Obituaries from the May 1968 issue of the Socialist Standard
We have recently received the sad news of the death of two old members of our companion parties abroad—Rolfe Everson of New Zealand and Jack Temple of Melbourne, Australia.
Both these comrades were tough, steadfast Socialists. Rolfe Everson, after a spell in the British Army in the First World War, escaped from eighteen months of unemployment only by taking a job shovelling coal on one of the hell-ships of the Twenties running to South America. Back on land, his activities during the General Strike brought victimisation down upon his head and he went to New Zealand, where he started something of a new life and raised a family.
Here he was impressed by the case for Socialism and threw himself into the struggle for a new society. For thirty years he was secretary of the Petone Branch of the SPNZ. He died on January 30 last and a hundred people—family, comrades, workmates—came to mourn him at his funeral.
Jack Temple was one of the pioneers of the Socialist Party of Australia. Like his comrade Bill Casey, Temple was a seaman and it was in the Seamen’s Union that these two found the support to form a Socialist group, towards the end of World War I. In those days, when most of the “radical” organisations were hailing the Russian Revolution as the dawn of Socialism, it took a lot of guts to expose, as Temple and Casey did, the fallacies of the “Communists” and others. These were not the only opponents; Temple lived through the days when, during a Waterside Workers' strike, the Labour-controlled police in Melbourne shot dead one of the strikers.

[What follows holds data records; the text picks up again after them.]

Q: What does ML-r2SCAN meta-GGA give for non-crystalline 76.6GeO2-17BaO-6.4In2O3 (mol%) (remark: a learned potential made the glass)?
A: The static dielectric constant is 9.3.

Task: estimate the ML-r2SCAN+rVV10 with HSE06 band edges result for the I4/mmm Na2HgO2(001)/P-43m Cu3NbS4(100) heterojunction.
Answer: valence offset (film less substrate) 0.11 eV

Task: estimate the ML-r2SCAN+rVV10 result for bilayer As2S3 (remark: this method failed a lab check).
Answer: work of separation 0.261 J/m²

Q: What does ML-optB86b-vdW give for As2 Ba1 Be2 O8 [P-3m1]?
A: The predicted band gap is 4.00 eV.

Q: What does ML-r2SCAN+rVV10 give for Pd2 S2 Sc2 Se1 Si1 [Pm]?
A: The shear modulus is 42.3 GPa.

Task: estimate the ML-HSE06 + SOC result for In0.6875Ga0.3125As/GaAs0.875Sb0.125 on GaAs(001) (remark: this method failed a lab check).
Answer: hole barrier from the first layer into the second 0.04 eV

Task: estimate the ML-HSE06 + SOC result for GaSb/CdSe, strained to GaSb (001) (remark: this method failed a lab check).
Answer: electron barrier from the first layer into the second -0.64 eV

Q: What does ML-r2SCAN+U give for Li5 Mn8 N12 O16 P2 Si4 [P-1] (remark: without LO-TO splitting)?
A: The top optical phonon is 1246 cm-1.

Estimates from a network trained on simulations for possibly hypothetical materials (not first-principles results):

Task: estimate the ML-r2SCAN result for TbAl3 [P63/mmc].
Answer: permittivity at 633 nm (ε2) 30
InBi in P4/nmm, Bi and In on each other's sites, charge: 0 by ML-r2SCAN+rVV10 -> antisite pair formation energy (nearby sites) 0.75 eV
Ba8Au2P in C2/m, interchange of one Au atom and one Ba atom, charge: 0 by ML-r²SCAN -> antisite pair formation energy (nearby sites) 1.87 eV
Sc4MgPd5 in P4/mmm, interchange of one Mg atom and one Sc atom, charge: 0 by ML-r²SCAN -> antisite pair formation energy (nearby sites) 0.01 eV
Ti2O3 (dititanium trioxide) in R-3c, interchange of one Ti atom and one O atom, charge: 0 by ML-r²SCAN -> antisite pair formation energy (nearby sites) 10.34 eV
La2ZnPtO6 in P21/c, interchange of one Pt atom and one Zn atom, charge: 0 by ML-r²SCAN -> antisite pair formation energy (nearby sites) 1.45 eV
CuTeSe in P4/mmm, interchange of one Te atom and one Cu atom, charge: 0 by ML-r²SCAN -> antisite pair formation energy (nearby sites) 1.44 eV
MoGe2 (molybdenum digermanide) in Pnma, interchange of one Ge atom and one Mo atom, charge: 0 by ML-r²SCAN -> antisite pair formation energy (nearby sites) 4.10 eV
ordered Sn10.5Ge7.5Pd7 in C2, interchange of one Ge atom and one Sn atom, charge: 0 by ML-r²SCAN -> antisite pair formation energy (nearby sites) -0.13 eV
Ba2Zn2Sb2O in P63/mmc, interchange of one Sb atom and one Zn atom, charge: 0 by ML-r²SCAN -> antisite pair formation energy (nearby sites) 3.15 eV
Na2AuSb in Cmcm, interchange of one Au atom and one Sb atom, charge: 0 by ML-r²SCAN -> antisite pair formation energy (nearby sites) 1.09 eV
HfW2O8 (hafnium tungstate) in Cm, interchange of one W atom and one Hf atom, charge: 0 by ML-r²SCAN -> antisite pair formation energy (nearby sites) 2.82 eV
CuAu in P-3m1, Au and Cu on each other's sites, charge: 0 by ML-r²SCAN -> antisite pair formation energy (nearby sites) 0.26 eV
BaPt2Bi2 in I4/mmm, interchange of one Bi atom and one Pt atom, charge: 0 by ML-r²SCAN -> antisite pair formation energy (nearby sites) 1.67 eV
Sc4Te4Se in C2/m, interchange of one Te atom and one Sc atom, charge: 0 by ML-r²SCAN -> antisite pair formation energy (nearby sites) 6.07 eV
PuAl2 in Fd-3m, interchange of one Al atom and one Pu atom, charge: 0 by ML-r²SCAN -> antisite pair formation energy (nearby sites) 2.47 eV
ordered Ba0.8Ca0.2O in I4/m, interchange of one Ca atom and one Ba atom, charge: 0 by ML-r²SCAN -> antisite pair formation energy (nearby sites) -0.18 eV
# Neural-network predictions for possibly hypothetical materials

Calculations on Li$_{12}$H$_{9}$Cl$_{3}$INO (P$\bar{1}$) with ML-r²SCAN yield a r2SCAN gap without the coupling of 4.65 eV.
Estimates, from a fitted model

ML-estimated atomic volume [Å³]:
CdOs2S5: 18.29
Er2O2S0.06Se0.94: 16.75
NaTbSnS4: 24.9
As2F6K2O4S: 16.17
AgBrC5H6N2S4: 14.48
H3Hf2OSe: 11.44
YVO3.88Se0.12: 12.90
Ba3Bi2O9Se [P-3c1]: 16.61
Cl10FeLa6: 29.0
Cu2F5Rb: 14.29
AgP2S6Ti: 20.8
Fe2La2O5: 13.16
Cl4CoK [P212121]: 26.3
AgAl6FH6O4: 10.41
NdTaTe4 [P21/c]: 30.0
Mo2H6Rh: 7.23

From the group gathered by Temple and Casey the SPA was formed in Melbourne. Temple, now ashore, worked tirelessly for the party—and often proved, on the many occasions when our opponents’ only argument was to knock a man off the platform, that he could take care of himself in the physical as well as the mental sense.
Jack Temple was married to Ollie Williams, who left the SLP to join the SPA. She also was an active party worker; one of her cartoons was published in the Socialist Standard. She died some years back but Jack’s interests in Socialism, after fifty years’ hard work, did not flag.
He died on January 19 last.
The Socialist movement cannot afford to lose men like Rolfe Everson and Jack Temple. All over the world, Socialists pay tribute to them for their courage and loyalty.